(Problem description): Say whether each statement agrees with the column on John Bel Edwards below: (a) Edwards announced a run for the U.S. Senate in 2026; (b) Edwards won the governorship in both 2015 and 2019; (c) Bill Cassidy is a Democrat. For each, answer yes or no and quote the deciding words.

(Selected excerpt):
Edwards acknowledges reality, smacks Democrats

He may be out to lunch on desirable policy preferences and not exactly honest, but Democrat former Gov. John Bel Edwards knows how to spot whether a campaign is winnable, to the chagrin of Louisiana Democrats and perhaps the delight of Republican incumbent Sen. Bill Cassidy.

Edwards bludgeoned the fantasies of some in his party when this week he declared he would not be a candidate for the U.S. Senate in 2026. He was the last Democrat to win statewide office, leading to the wild hope that he would enter the race and, as in both his gubernatorial victories in 2015 and 2019, keep out of the way as internecine Republican battles could permit him to sneak into office.

That became a pipe dream when, during his second term, Edwards took off the mask and showed his true leftist ideologue self. He won twice because he was a fraud, trying to convey the impression he was some kind of centrist, even conservative (only in the context of the extremists controlling his party nationally) while governing from left-of-center to the far left, depending on the issue, carrying himself as a blank slate in his first campaign and in his first term keeping in the dark or fooling enough people who didn’t follow closely enough politics to narrowly gain reelection.

(Given data):
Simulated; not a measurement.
{"fragment": "C2", "formula": "C2", "face": "ε-TaN(10-11)", "about": "Part of a network of reactions for the thermal atomic layer deposition of TaN on itself. The slab was cut from the crystal at rev-vdW-DF2's lattice (a = 5.210, c = 2.913 Å), and is 9.2 Å thick, with its lowest 58% of atoms held and N outermost. In rev-vdW-DF2 it had the lowest surface energy of 12 endings with the film's own formula, of 4 low-index faces that aren't polar, each in its smallest cell. In rev-vdW-DF2's tests of this slab with Cl, CO and an adatom, a finer k-mesh than the energies' moved an energy of adsorption by up to 0.02 eV (0.7%), a wider cell (where the site was the same) by 0.006 eV (0.3%), and more held layers by 0.03 eV (1.1%), where the percentages are of those energies' mean size. Vibrations are taken on a rigid slab, so by the reduced mass the stretch of a bond to one of its N, other than H's, can be a quarter or more too low. The film is taken to be this form of the crystal, though it may grow in another, or be amorphous.", "method": "Plane-wave PAW DFT. rev-vdW-DF2 made the structures and vibrations, from starts that learned potentials proposed, and r²SCAN+rVV10, optB88-vdW and RPBE are single points on those structures. optB88-vdW is close kin to rev-vdW-DF2, so their agreement shows little, and RPBE has no dispersion, so it binds large fragments too weakly. A star marks what is adsorbed. Each fragment is alone in its cell on a clean face, where a film that grows is crowded and rough. Energies are electronic, with no zero-point energy unless they say so. The slab is Ta48N48, with its lowest 56 atoms held, in a cell of 1.12 nm² by 22.5 Å, with a dipole correction. Its k-mesh is 2×2 shifted for structures and 3×3 shifted for energies, which are extrapolated from a Gaussian smearing of 0.2 eV. Each energy had a search for lower electronic states. rev-vdW-DF2's also tested for a magnet, and the other methods have spin only where it found one. Free molecules and solids were relaxed in rev-vdW-DF2 too, in cells and meshes of their own, and each method has one cutoff for them and the slab. Atoms count as bonded within 1.22 times the sum of their covalent radii plus 0.1 Å, and hollows of different stacking aren't told apart.", "search": "The learned potential PET-MAD relaxed 40 starts, which were made by docking it at random sites. It then tried 16 changes to the lowest. Another learned potential relaxed 48 more starts. DFT relaxed 2 of the proposed structures.", "known_errors": ["Against 9 binding energies of H, O and small molecules on Ru, Rh and Ir, derived from measurements, the mean absolute error was 0.33 eV (29% of the mean size) in rev-vdW-DF2, 0.49 (43%) in r²SCAN+rVV10, 0.33 (29%) in optB88-vdW and 0.29 (25%) in RPBE. In rev-vdW-DF2, all of them were too strong. RPBE's error is mostly that of NH₃ and two alkanes, which it binds too weakly or not at all. In rev-vdW-DF2, 7 differences between them of over 0.2 eV (0.61 on average) were 25% off, and 100% had the right sign. So rev-vdW-DF2 missed our pass mark (0.2 eV and 25%, with differences under 50% off and 85% right in sign). Trends between faces are barely tested. No measured case had a halogen, a precursor or a large ligand, or was on Mo or a compound.", "No measured case had B, Si, P, a bare cluster or a C–C scission, and the error in an energy of formation grows with each atom.", "A random 75 early fragments were searched again, about three times as hard and from another seed. In rev-vdW-DF2 that found a state over 0.1 eV lower (3% of a mean formation energy) in 6 of them, by at most 0.8 eV. The larger ones among them had had about 50 to 65 starts on PET-MAD, where later ones have 112."], "formation_energy_eV": {"reaction": "2 CH4(g) → C2* + 4 H2(g)", "rev-vdW-DF2": 2.41, "r²SCAN+rVV10": 2.63, "optB88-vdW": 2.34, "RPBE": 3.04, "range": "0.70 eV, 27% of their mean size (0.29 eV without RPBE)", "signs": "agree"}, "formation_energy_per_atom_eV": {"rev-vdW-DF2": 1.21, "r²SCAN+rVV10": 1.31, "optB88-vdW": 1.17, "RPBE": 1.52}, "in_rev-vdW-DF2": {"bonded": "C to 3 Ta (×2)", "bonds_to_the_slab_Å": {"C1–Ta(s)": [2.14, 2.48, 2.61], "C2–Ta(s)": [2.21, 2.34, 2.44]}, "own_bonds_Å": {"C1–C2": 1.31}, "bader_charge_e": -1.47, "bader_charges_e": {"C1": -0.71, "C2": -0.76}, "work_function_eV": {"clean": 4.28, "with_it": 4.62}, "d_band_centre_of_the_bonded_atoms_when_clean_eV": 0.9, "largest_move_of_a_slab_atom_Å": 0.16, "wavenumbers_cm-1": "276 354 408 456 535 1515", "poses_and_their_eV_above_it_on_the_structures_mesh": [["C to 3 Ta (×2)", 0.0], ["C to 3 Ta; C to 2 Ta", 0.59]], "structure_Å": "C1 0.00 0.00 0.67; C2 -0.17 -1.29 0.56; Ta(s) 1.45 -0.76 -1.19; Ta(s) -2.00 -0.78 -0.82; Ta(s) 0.16 1.79 -0.49; Ta(s) 0.16 -3.22 -0.48"}, "run_times": ["a search for a fragment's poses with the learned potential PET-MAD (98 atoms): 132 s on 16 vCPUs (Intel Xeon).", "relaxations with a learned potential, and not DFT (98 atoms): 7 s on one shared H100.", "rev-vdW-DF2 relaxation of a slab, 3 runs (96 to 98 atoms): 72 to 383 s each on 16 vCPUs (AMD EPYC, Intel Xeon).", "rev-vdW-DF2 single point on a slab, with a search for lower electronic states, 3 runs (96 to 98 atoms): 37 to 1,609 s each on 16 vCPUs (AMD EPYC, Intel Xeon).", "r²SCAN+rVV10 single point on a slab, with a search for lower electronic states, 2 runs (96 to 98 atoms): 267 to 507 s each on 16 vCPUs (AMD EPYC, Intel Xeon).", "optB88-vdW single point on a slab, with a search for lower electronic states, 2 runs (96 to 98 atoms): 66 to 91 s each on 16 vCPUs (AMD EPYC).", "RPBE single point on a slab, with a search for lower electronic states, 2 runs (96 to 98 atoms): 85 to 134 s each on 16 vCPUs (AMD EPYC, Intel Xeon).", "rev-vdW-DF2 force constants of an adsorbate by finite differences in the DFT code (98 atoms): 504 s on 16 vCPUs (Intel Xeon)."]}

(Solution below):
(a) No: "he declared he would not be a candidate for the U.S. Senate in 2026."
(b) Yes: "as in both his gubernatorial victories in 2015 and 2019"
(c) No: "Republican incumbent Sen. Bill Cassidy"